How broadly does the Supreme Court respond to Court-curbing? Is the effect of Court-curbing only to prevent laws from being held unconstitutional? Does Court-curbing affect all justices equally? What are the ideological effects of Court-curbing? In this chapter, we turn to these and other questions. The previous chapter presented the first of two systematic analyses of the consequences of Court-curbing for judicial decision making. We saw there that when it perceives waning diffuse support – as mediated by congressional position-taking – the Court exercises self restraint and invalidates fewer laws on constitutional grounds. This chapter delves more deeply into the judicial response to Court-curbing.
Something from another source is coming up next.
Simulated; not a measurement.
{"formula": "SrAu2GeSe4", "space_group": "I222", "property": "Seebeck coefficient against doping and temperature", "of": {"carriers": "holes"}, "method": {"name": "Boltzmann equation at a constant relaxation time, on r²SCAN's bands with spin–orbit coupling and without rVV10", "program": "The DFT code and BoltzTraP2 26.3.1", "known_error": "In our tests on 18 doped crystals with gaps under 1 eV in r²SCAN, it missed 76 measured coefficients by 24 μV/K in the median, and nine in ten by under 100."}, "notes": ["BoltzTraP2 interpolated the bands from 143 k-points that symmetry leaves distinct, and misses further points near the edges by about 1 meV.", "Each mass is that of one parabolic band with as many holes and the same conductivity or Seebeck coefficient. Those are of the holes alone, and count the undoped crystal's own among them.", "The values without an axis are for grains of all orientations side by side.", "While one sign of carrier conducts, the coefficient depends on how the relaxation time changes with energy, and not on its length. The second set of values has scattering in proportion to the density of states, which in doped crystals missed measurements by more, nearly always falling short, and sometimes had the wrong sign.", "The highest power factor is sought among the dopings of 10¹⁷ to 10²¹ per cm³ that give the coefficient the carriers' own sign, and leave the Fermi level within 0.5 eV of the gap.", "Doping only moves the Fermi level in the static crystal's bands, which is crude at 10²¹ per cm³. Phonon drag and polarons are left out, and whether the crystal can be so doped or so heated isn't calculated."], "caution": "Some of these results are doubtful; see the notes after them.", "values": {"net_doping_per_cm3": [1e+18, 1e+19, 1e+20, 1e+21], "seebeck_coefficient_microvolt_per_K": {"300 K": [439, 244, 83, 15], "600 K": [521, 326, 143, 30], "900 K": [278, 368, 186, 45]}, "seebeck_coefficient_with_scattering_by_density_of_states_microvolt_per_K": {"300 K": [395, 204, 56, -5], "600 K": [476, 282, 104, -10], "900 K": [255, 321, 140, -8]}, "seebeck_coefficient_by_axis_microvolt_per_K": {"a": {"300 K": [460, 266, 100, 23], "600 K": [545, 355, 169, 47], "900 K": [38, 390, 215, 69]}, "b": {"300 K": [433, 239, 78, 15], "600 K": [513, 318, 136, 30], "900 K": [244, 359, 177, 47]}, "c": {"300 K": [439, 244, 82, 12], "600 K": [520, 325, 141, 22], "900 K": [388, 368, 182, 33]}}, "conductivity_over_relaxation_time_1e18_per_ohm_m_s": {"300 K": [0.052, 0.52, 5.1, 34], "600 K": [0.051, 0.51, 4.9, 32], "900 K": [0.084, 0.48, 4.6, 30]}, "conductivity_over_relaxation_time_by_axis_1e18_per_ohm_m_s": {"a": {"300 K": [0.015, 0.15, 1.9, 22], "600 K": [0.018, 0.18, 2.0, 22], "900 K": [0.047, 0.2, 2.1, 20]}, "b": {"300 K": [0.054, 0.53, 4.9, 27], "600 K": [0.049, 0.49, 4.5, 26], "900 K": [0.081, 0.45, 4.2, 25]}, "c": {"300 K": [0.088, 0.89, 8.6, 52], "600 K": [0.086, 0.85, 8.2, 50], "900 K": [0.13, 0.8, 7.6, 46]}}, "undoped_seebeck_coefficient_microvolt_per_K": {"600 K": -33, "900 K": -19}, "undoped_seebeck_coefficient_with_scattering_by_density_of_states_microvolt_per_K": {"600 K": -85, "900 K": -4}, "undoped_seebeck_coefficient_by_axis_microvolt_per_K": {"a": {"600 K": -422, "900 K": -293}, "b": {"600 K": -89, "900 K": -59}, "c": {"600 K": 234, "900 K": 175}}, "undoped_conductivity_over_relaxation_time_1e18_per_ohm_m_s": {"600 K": 0.0038, "900 K": 0.07}, "undoped_conductivity_over_relaxation_time_by_axis_1e18_per_ohm_m_s": {"a": {"600 K": 0.0027, "900 K": 0.052}, "b": {"600 K": 0.004, "900 K": 0.07}, "c": {"600 K": 0.0048, "900 K": 0.087}}, "undoped_carriers_of_each_sign_per_cm3": {"600 K": 3.6e+16, "900 K": 7.1e+17}, "fermi_level_below_the_valence_band_top_eV": {"300 K": [-0.07, 0.0, 0.11, 0.5], "600 K": [-0.19, -0.07, 0.1, 0.48], "900 K": [-0.31, -0.15, 0.06, 0.46]}, "conductivity_mass_in_electron_masses": {"300 K": [0.54, 0.54, 0.55, 0.83], "600 K": [0.55, 0.56, 0.57, 0.87], "900 K": [0.59, 0.59, 0.61, 0.93]}, "seebeck_mass_in_electron_masses": {"300 K": [0.65, 0.65, 0.62, 0.5], "600 K": [0.63, 0.63, 0.62, 0.5], "900 K": [0.62, 0.61, 0.61, 0.5]}, "highest_power_factor_over_relaxation_time_1e10_W_per_m_K2_s": {"300 K": 4.0, "600 K": 10, "900 K": 16}, "doping_at_that_power_factor_per_cm3": {"300 K": 4e+19, "600 K": 1e+20, "900 K": 2e+20}, "seebeck_coefficient_at_that_power_factor_microvolt_per_K": {"300 K": 139, "600 K": 146, "900 K": 154}, "gap_of_these_bands_eV": 0.71}, "structure": {"cell": {"a": 6.666, "b": 7.751, "c": 8.175}, "sites": [["Sr", "2a", 0, 0, 0], ["Au", "4h", 0.5, 0.3103, 0], ["Ge", "2d", 0, 0.5, 0], ["Se", "8k", 0.2009, 0.3219, 0.1726]], "relaxed_in": "r²SCAN+rVV10", "starting_structure": "a calculated one, made by putting other elements into a structure from the Materials Project or the Crystallography Open Database and relaxing it with the learned potential PET-OMat"}, "ground_state": {"method": "r²SCAN+rVV10", "program": "dft", "energy_above_hull_meV_per_atom": 33, "magnetic_order": "none"}, "notes_on_the_results": {"notes": ["The undoped crystal's own electrons and holes change the coefficient by 10 μV/K or more up to 10¹⁸ per cm³ at 900 K, and the second set's often at heavier doping and lower temperature too. Those values hang on the gap, and on giving electrons and holes the same relaxation time. r²SCAN usually makes a gap too narrow. HSE06 gives these bands a gap of 1.11 eV.", "The bands have a gap of 0.71 eV, against a gap of 0.74 eV without spin–orbit coupling.", "Within 0.3 eV of their top, the valence bands have maxima at the zone-boundary point k = (0, 0, 1) (one valley). Here k is in the reciprocal axes of the conventional cell. Valleys with a barrier of under 15 meV between them count as one.", "The undoped values hang on the gap, and the coefficient above all on the assumption that electrons and holes have the same relaxation time. At 600 K they hold only for a perfect crystal, since a real one's defects can outnumber so few carriers. At 300 K the gap is too wide for the sums to give them.", "The remaining notes are on the crystal's structure and ground state.", "At its size, the gap in r²SCAN+rVV10 is typically 20 to 40% too narrow, by our tests, and can be under half the real one."]}, "run_times": {"this_property": ["r²SCAN single point, 2 runs (8 atoms): 9 s (45 k-points) and 16 s (192 k-points) on 4 vCPUs (AMD EPYC).", "r²SCAN single point with band energies, 2 runs (8 atoms, 108 k-points): 14 s (bands at 4 k-points) and 32 s (bands at 95 k-points) on 4 vCPUs (AMD EPYC).", "r²SCAN+SOC single point with band energies, 3 runs (8 atoms, 96 k-points): from 19 s (bands at 65 k-points) to 29 s (bands at 38 k-points) on 16 vCPUs, summing to 70 s.", "BoltzTraP2, band interpolation and Boltzmann transport (8 atoms, 8 bands, 143 irreducible k-points): 5 s on 4 vCPUs (Intel Xeon).", "BoltzTraP2, band interpolation and search for valleys (8 atoms, 8 bands, 143 irreducible k-points): 2 s on 4 vCPUs (Intel Xeon).", "Together these used 24 vCPU-minutes."]}}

To do so, the analysis turns to the ideological content of the Supreme Court's decisions in statutory cases.

While it is noteworthy that congressional hostility affects the use of judicial review to invalidate laws as unconstitutional, it remains to be seen whether the effect of congressional hostility is limited to constitutional cases. There is no reason the Conditional Self-Restraint model's predictions must be limited to constitutional cases, and there are several reasons why one may expect that Court-curbing will affect the Court's decisions in statutory cases as well as constitutional cases. First, Court-curbing is not about legislative efforts to reverse Court decisions per se; rather Court-curbing is about political responsiveness to public discontent with the Court. If the Court's public support is waning, then there is no reason to believe that statutory decisions will not affect the Court's institutional legitimacy.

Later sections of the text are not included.